WORK TO BE COMPLETED — Across the entries that follow, how many lines have the word "PBEsol" in them? Give only the number.

Saved entries —
# # # # #

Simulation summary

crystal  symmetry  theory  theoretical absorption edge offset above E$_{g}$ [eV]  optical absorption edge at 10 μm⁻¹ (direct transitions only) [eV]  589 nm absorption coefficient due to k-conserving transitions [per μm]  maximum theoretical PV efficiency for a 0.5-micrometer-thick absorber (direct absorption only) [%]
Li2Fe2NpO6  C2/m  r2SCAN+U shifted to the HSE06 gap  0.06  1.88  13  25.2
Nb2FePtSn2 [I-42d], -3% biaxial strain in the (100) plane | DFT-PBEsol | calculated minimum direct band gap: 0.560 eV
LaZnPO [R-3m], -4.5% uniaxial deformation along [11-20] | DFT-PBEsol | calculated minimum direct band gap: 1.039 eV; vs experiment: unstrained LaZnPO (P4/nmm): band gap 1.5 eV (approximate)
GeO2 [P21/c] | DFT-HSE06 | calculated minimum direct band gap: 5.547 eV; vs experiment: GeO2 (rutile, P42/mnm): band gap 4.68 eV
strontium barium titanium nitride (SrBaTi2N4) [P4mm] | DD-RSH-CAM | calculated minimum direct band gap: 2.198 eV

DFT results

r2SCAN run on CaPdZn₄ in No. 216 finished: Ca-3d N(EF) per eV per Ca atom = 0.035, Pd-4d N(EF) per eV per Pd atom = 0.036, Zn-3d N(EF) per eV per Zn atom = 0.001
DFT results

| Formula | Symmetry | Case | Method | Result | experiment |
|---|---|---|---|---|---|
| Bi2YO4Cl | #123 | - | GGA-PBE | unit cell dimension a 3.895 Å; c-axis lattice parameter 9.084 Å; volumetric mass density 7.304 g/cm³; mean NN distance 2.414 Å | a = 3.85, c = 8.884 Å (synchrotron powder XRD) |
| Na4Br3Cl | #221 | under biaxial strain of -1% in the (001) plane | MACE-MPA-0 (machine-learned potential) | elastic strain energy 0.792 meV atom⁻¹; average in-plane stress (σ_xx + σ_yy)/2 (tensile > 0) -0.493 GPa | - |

# # # # #

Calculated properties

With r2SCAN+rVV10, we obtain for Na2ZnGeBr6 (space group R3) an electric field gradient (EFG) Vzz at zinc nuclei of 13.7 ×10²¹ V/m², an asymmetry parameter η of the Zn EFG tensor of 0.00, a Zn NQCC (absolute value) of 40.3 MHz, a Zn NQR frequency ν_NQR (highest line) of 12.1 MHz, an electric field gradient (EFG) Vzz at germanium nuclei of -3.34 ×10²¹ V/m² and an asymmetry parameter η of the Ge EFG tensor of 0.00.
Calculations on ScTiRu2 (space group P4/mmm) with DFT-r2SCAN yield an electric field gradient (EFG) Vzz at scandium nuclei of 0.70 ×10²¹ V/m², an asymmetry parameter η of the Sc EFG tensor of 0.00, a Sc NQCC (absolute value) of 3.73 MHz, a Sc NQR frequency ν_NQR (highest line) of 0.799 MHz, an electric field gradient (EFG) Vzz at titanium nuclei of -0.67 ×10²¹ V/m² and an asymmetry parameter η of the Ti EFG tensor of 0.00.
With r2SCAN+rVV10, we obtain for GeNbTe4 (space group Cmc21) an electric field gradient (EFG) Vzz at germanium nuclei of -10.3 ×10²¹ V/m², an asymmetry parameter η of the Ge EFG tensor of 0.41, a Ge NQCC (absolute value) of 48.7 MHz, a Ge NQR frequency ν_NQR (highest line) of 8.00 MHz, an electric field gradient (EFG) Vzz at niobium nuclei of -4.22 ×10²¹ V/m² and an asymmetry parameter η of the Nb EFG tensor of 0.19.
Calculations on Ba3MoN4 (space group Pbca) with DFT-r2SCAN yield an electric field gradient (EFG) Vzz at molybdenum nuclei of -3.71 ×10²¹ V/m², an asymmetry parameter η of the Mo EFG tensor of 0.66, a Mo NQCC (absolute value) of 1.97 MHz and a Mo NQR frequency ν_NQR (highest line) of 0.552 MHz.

# # # # #

TASK ANSWER — 2